THE Philippine economy is expected to stay the course this year, as certain risks are balanced by opportunities of growth for 2018, an international credit watcher said.
In a statement on Wednesday, Moody’s Investors Service said it is optimistic of Philippine prospects for 2018, as the country’s credit profile remains supported by strong growth and progress on reform.
Earlier this month, the credit watcher affirmed the country’s long-term local currency and foreign currency issuer and senior unsecured debt ratings at “Baa2” and maintained the outlook at stable.
The stable outlook indicates an expectation of an unchanged rating in the next 12 to 18 months.
“Moody’s Investors Service says that the credit profile of the Government of the Philippines [‘Baa2’ stable] is supported by a large and fast-growing economy and continued gains in debt affordability, in part because of revenue reforms,” Moody’s said.
“These positive features are balanced against low per capita incomes and low revenue-raising capacity when compared with other Baa-rated countries,” it added.
The credit watcher further said on Wednesday that it expects the Philippines’s robust economic growth to be sustained over the next few years, as the government’s focus on infrastructure development reinforces the decade-long trend of increasing potential growth.
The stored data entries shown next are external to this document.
Learned estimates of DFT results for known or invented materials (not simulated directly).

Calculations on amorphous As₂₉Al₅₀Te₂₁ with ML-r2SCAN+rVV10 (remark: a learned potential made the glass) yield a formation energy of -0.33 eV/atom.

Estimates, from a fitted model

For each compound: ML-estimated shear modulus [GPa]; ML-estimated formation energy [eV/atom]; ML-estimated modulus of elasticity [GPa]
VAg is 50 0.17 135
Ti₀.₉S₀.₁Tl₃ is 16 -0.03 44.8
Ta₀.₈Sr₀.₂C₀.₉₈ is 170 -0.65 408
BaMg(SiO₃)₂ is 47 -3.32 116
Ni(PO₃)₂ (P3̄1m) is 64 -2.17 162
SbSn₃H₆N is 10 0.03 25.7
Al₀.₈V₀.₂₂Cr₀.₆₆Co₆.₃₂ is 90 -0.07 229
BH₇CO is 6.7 -0.45 16.6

# Approximate values from a learned model for materials that may not exist

formula; space group; theory; remark; result
MnI4O12 bilayer; -; ML-r2SCAN+rVV10; this method failed a lab check; work of adhesion (W_ad) 0.73 J/m2
MgCrTi(PO4)3; R3c; ML-r2SCAN+U; without LO-TO splitting; highest phonon wavenumber at q = 0 (without LO–TO splitting) 1243 1/cm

compound & functional & remark & W_sep [J/m^2] \\
\hline
Ru(0001)/NiSi2(110) & ML-r²SCAN+rVV10 & this method failed a lab check & 4.47 \\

Estimates, from a fitted model

Columns: ML-estimated bulk modulus B [GPa]; ML-estimated enthalpy of formation from the elements [eV atom⁻¹]; ML-estimated Debye temperature θ_D [K]; ML-estimated melting point [kelvins]
Tm2Si4CN6 [P21/c] | 160 -1.43 642 2120
Mg2Si0.95Ge0.05 [Fm-3m] | 55 -0.23 574 1343
Al0.8Ga0.2N [P63mc] | 200 -1.47 846 2496
La2Tl3HO8 | 110 -1.92 280 1426
La2AlPd9 | 140 -0.72 294 1736
SeF6 | 6.9 -1.62 152 154
Cr0.05Ni0.95 | 200 0.02 468 1628
Cs0.83Pb0.43Eu1.29Se2 [I4/mmm] | 29 -1.72 157 1462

ML estimates for possibly hypothetical materials (not calculations)

At the ML-r²SCAN+rVV10 with HSE06 band edges level, a cubic CaF2 (110)/cubic C (100) junction, fit 3 shows a ΔEv (CaF2 relative to C) of -2.5 eV.

At the ML-r²SCAN+rVV10 with HSE06 band edges level, a M'-GdTaO4 (010)/hexagonal MoSe2 (0001) junction (remark: 4f levels left out) shows a ΔEv (GdTaO4 relative to MoSe2) of -3.1 eV.

According to ML-r²SCAN+rVV10 with HSE06 band edges, an orthorhombic ScAlN2 (110) [wurtzite (10-10)]/rhombohedral RbNdS2 (10-14) junction (remark: 4f levels left out) has a ΔEv (ScAlN2 relative to RbNdS2) of 0.1 eV.

At the ML-r²SCAN+rVV10 with HSE06 band edges level, a rhombohedral CdCl2 (0001)/rhombohedral RbLuO2 (0001) junction shows a ΔEv (CdCl2 relative to RbLuO2) of -4.3 eV.

At the ML-r²SCAN+rVV10 with HSE06 band edges level, a monoclinic BiO2 (100)/tetragonal NiSi3P4 (100) junction shows a ΔEv (BiO2 relative to NiSi3P4) of -1.1 eV.

According to ML-r²SCAN+rVV10 with HSE06 band edges, a cubic K2O (111)/hexagonal MoS2 (0001) junction has a ΔEv (K2O relative to MoS2) of 0.4 eV.

At the ML-r²SCAN+rVV10 with HSE06 band edges level, a monoclinic Y2Si2O7 (010)/cubic BaO (100) junction shows a ΔEv (Y2Si2O7 relative to BaO) of -1.5 eV.

According to ML-r²SCAN+rVV10 with HSE06 band edges, a monoclinic Cu2SiS3 (010)/zinc-blende ZnTe (100) junction, fit 2 has a ΔEv (Cu2SiS3 relative to ZnTe) of -0.4 eV.

At the ML-r²SCAN+rVV10 with HSE06 band edges level, a half-Heusler VFeSb (110)/rhombohedral LaAlO3 (10-14) junction shows a ΔEv (VFeSb relative to LaAlO3) of 3.4 eV.

According to ML-r²SCAN+rVV10 with HSE06 band edges, P-3m1 SnS2(0001) on F-43m CdTe(110) has a ΔEv (SnS2 relative to CdTe) of -1.7 eV.

At the ML-r²SCAN+rVV10 with HSE06 band edges level, C2/c CaAl4O7(100) on C2/c ZnSiO3(110) shows a ΔEv (CaAl4O7 relative to ZnSiO3) of 0.7 eV.

According to ML-r²SCAN+rVV10 with HSE06 band edges, a tetragonal InGaAs2 (100) [zincblende (110)]/trigonal CaZn2As2 (10-11) junction has a ΔEv (InGaAs2 relative to CaZn2As2) of -0.4 eV.

At the ML-r²SCAN+rVV10 with HSE06 band edges level, a monoclinic MgWO4 (11-1)/C-type Lu2O3 (110) junction shows a ΔEv (MgWO4 relative to Lu2O3) of -0.8 eV.

At the ML-r²SCAN+rVV10 with HSE06 band edges level, an orthorhombic LaScO3 (001)/cubic CoCr2O4 (100) junction shows a ΔEv (LaScO3 relative to CoCr2O4) of -1.3 eV.

According to ML-r²SCAN+rVV10 with HSE06 band edges, Fddd RuAl2(001) on C2/m BiS2(10-1) has a ΔEv (RuAl2 relative to BiS2) of 1.1 eV.

According to ML-r²SCAN+rVV10 with HSE06 band edges, a rhombohedral B6As (10-11)/cubic Ar (111) junction has a ΔEv (B6As relative to Ar) of 3.9 eV.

In its earlier credit action, Moody’s also flagged the rising prices of goods in the country as one of the major risks to the Philippine economy in the near-term.
“The Philippines is buffeted by a number of headwinds that contribute to inflationary pressures. Based in part on the strong track record of the BSP in maintaining monetary and financial stability, Moody’s expects the rise in inflation since the beginning of 2018 to be transitory,” Moody’s earlier said.
However, significant capacity constraints related to the Philippines’s topography, possibly persistent pressure on the currency and capital inflows, and a current-account balance in slight deficit, pose material challenges to policymakers in ensuring that inflation expectations and inflation pressure are contained,” it added.
This prompted the BSP to make stronger monetary-policy hints, with BSP chief Nestor Espenilla Jr. saying they are prepared to pull the trigger on interest rate hikes for the third consecutive time this August.
The Monetary Board is expected to meet on August 9 for their fifth monetary-policy meeting of the year.